You may note that many of our splits are over whom we should keep out or at least keep out of leadership.

Yes, there are splits in the church today. But there always have been and yet the church lives.

Speaking the language: A bigger problem for churches is that they don’t speak the language of the people with whom they’re supposed to be sharing the Good News. Remember that on Pentecost, the apostles were given the gift and sign of speaking in all languages. Their job was clear – speak to the world in a way the world can understand; don’t try to make the world speak your language. John Wesley started getting lay preachers in England in the 1700s because the official church leaders were ignoring the country folk. The lay preachers knew their people and spoke in words they understood. Later on, preachers saw an increasingly electronic world and began using first radio, then TV, then the internet to speak to the people entrusted to them – because that was the language they spoke. Those that refused to adapt their language, as it were, shrank.

It’s true that you don’t always have to be understood. The Roman Catholic church for centuries grew even though very few understood the Latin Mass. But then, that wasn’t their primary mission. They didn’t want people to understand – not even the bible.

For us Episcopalians, on the other hand, we often say our primary message is in our worship. If that’s the case, if our worship is to be our main source of reaching out to others, it better be accessible. And yet, one of our deepest schisms in 1979 was about using language in our worship that people would understand.

Spirit: What about losing the Spirit? Often, it occurs that we forget what we’re here for. Indeed, you would think that losing our way, losing sight of the Good News of God’s love might be damaging to growth.

Well, while it’s true that losing a sense of focus leads to shrinkage, the strange thing is that you don’t actually have to have the Good News of Christ in order to grow numerically. Church history shows that you can that through force or fear or by becoming “entertainment”. The church has used all of these methods to grow in both numbers and power. But such growth is an empty shell.
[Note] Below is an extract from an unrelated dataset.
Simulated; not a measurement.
{"formula": "La3NTe3", "space_group": "P2_1/c", "property": "electric field gradients and quadrupole couplings", "method": {"name": "r²SCAN+rVV10", "program": "dft", "known_error": "In our tests on 74 crystals, 83 quadrupole couplings of various elements lay typically 10% from the measured ones, and within 25% four times in five, though small ones can be far off."}, "notes": ["The gradients are for atoms at rest. Vzz is the tensor's principal value of largest size. A coupling is the size of eQVzz/h, for the isotope's tabulated quadrupole moment Q (Stone, IAEA, INDC(NDS)-0833, 2021). A site's number counts its element's sites in the structure's order.", "Spin–orbit coupling is left out, which can move the gradients at and beside Te. In our tests it moved some heavy elements' by next to nothing, and Bi's in Bi₂Se₃ by over half.", "The remaining notes are on the crystal's structure and ground state.", "The gap in r²SCAN+rVV10 is typically 20 to 30% too narrow, by our tests.", "With spin–orbit coupling a gap in r²SCAN+rVV10 is usually too narrow, so it needn't be nearer the real one than the gap without."], "caution": "Some of these results are doubtful; see the notes after them.", "structure": {"cell": {"a": 8.596, "b": 12.649, "c": 8.691, "beta": 107.2}, "sites": [["La", "4e", 0.1094, 0.0221, 0.3538], ["La", "4e", 0.2769, 0.6928, 0.1998], ["La", "4e", 0.3278, 0.103, 0.7974], ["N", "4e", 0.1685, 0.5259, 0.1271], ["Te", "4e", -0.0023, 0.7336, 0.8459], ["Te", "4e", 0.2873, 0.547, 0.5714], ["Te", "4e", 0.4538, 0.1734, 0.4962]], "relaxed_in": "r²SCAN+rVV10", "starting_structure": "a guess, made by putting other elements into another crystal's structure, and relaxing or resizing it with learned potentials"}, "values": {"sites": {"La1": {"Vzz_1e21_V_per_m2": -15.0, "asymmetry": 0.82, "isotope": "139La", "quadrupole_coupling_size_MHz": 74.5, "highest_NQR_line_MHz": 14.8}, "La2": {"Vzz_1e21_V_per_m2": -16.2, "asymmetry": 0.76, "isotope": "139La", "quadrupole_coupling_size_MHz": 80.5, "highest_NQR_line_MHz": 16.2}, "La3": {"Vzz_1e21_V_per_m2": -14.8, "asymmetry": 0.34, "isotope": "139La", "quadrupole_coupling_size_MHz": 73.9, "highest_NQR_line_MHz": 15.6}, "N": {"Vzz_1e21_V_per_m2": 1.02, "asymmetry": 0.38, "Vzz_axis": "at 86° to its shortest bond (to La)", "isotope": "14N", "quadrupole_coupling_size_MHz": 0.505, "highest_NQR_line_MHz": 0.426}, "Te1": {"Vzz_1e21_V_per_m2": 6.36, "asymmetry": 0.8}, "Te2": {"Vzz_1e21_V_per_m2": 5.97, "asymmetry": 0.61}, "Te3": {"Vzz_1e21_V_per_m2": -5.35, "asymmetry": 0.79}}}, "ground_state": {"method": "r²SCAN+rVV10", "program": "dft", "energy_above_hull_meV_per_atom": 29, "magnetic_order": "none"}, "notes_on_the_results": {"notes": ["By Löwdin's projections, N's p orbital along the axis of Vzz holds 1.36 electrons, and the two across it 1.36 each on average. These counts move charge from anions to cations, so they compare only between sites with like neighbours, and to about 0.03 electron. In our tests an imbalance of under 0.2 electron followed the gradient poorly.", "Where the asymmetry is near 1, Vzz's sign and axis say little.", "The remaining notes are on the crystal's structure and ground state.", "The ground state's band edges weren't searched for again with spin–orbit coupling, so its gap with that may be too wide."]}, "run_times": {"this_property": ["r²SCAN+rVV10 single point with electric field gradients (28 atoms, 48 k-points): 16 s on 16 vCPUs (AMD EPYC).", "r²SCAN+rVV10 single point (28 atoms, 48 k-points): 1.7 min on 16 vCPUs (Intel Xeon).", "Together these used 31 vCPU-minutes."]}}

In the end, however, a church – any church – that has all three of these forms of shrinkage is doomed without a serious turnaround. Are we? As the Christian church at large, as a denomination – as a congregation? Should we exist?

I say yes and offer a couple of practical thoughts:

First, Yes, some small congregations should go out of business & consolidate. The Roman Catholics do it for many congregations under 500. Why? It eats up resources, spending them on B&G instead of K of G. We need to be a bit more brutal in our assessment of congregations so that others can consolidate and grow more easily. BUT, some small congregations are vibrant and vital – let them stand on their own.

Second, Yes, any church that forgets why it’s the church might do better going out of existence in favor of those that remember why they are here. BUT the solution to that is to return to the good news. Hear Jesus speak not only to ears but hearts.

Third, Yes, congregations that don’t know how to communicate to the people entrusted to them are in danger of death. BUT they can change. WE can change.

As to splits: they happen. Fear not. If we believe the Holy Spirit who came at Pentecost leads us into opening the Kingdom of Heaven or leadership in God’s church to an ever increasing number of people, those once unacceptable to people though never to God, then let those splits occur – if what we do is of God, all will be well, regardless of what happens to our particular institution.

For in the end, the Kingdom is more important than any congregation or any denomination – they are, after all, temporary institutions at best. They are empowered by the Holy Spirit to do their work, but they are not God. They will each and every one cease to exist some day. But the Kingdom of God, that to which they all point if they are faithful, reigns in eternity. Amen.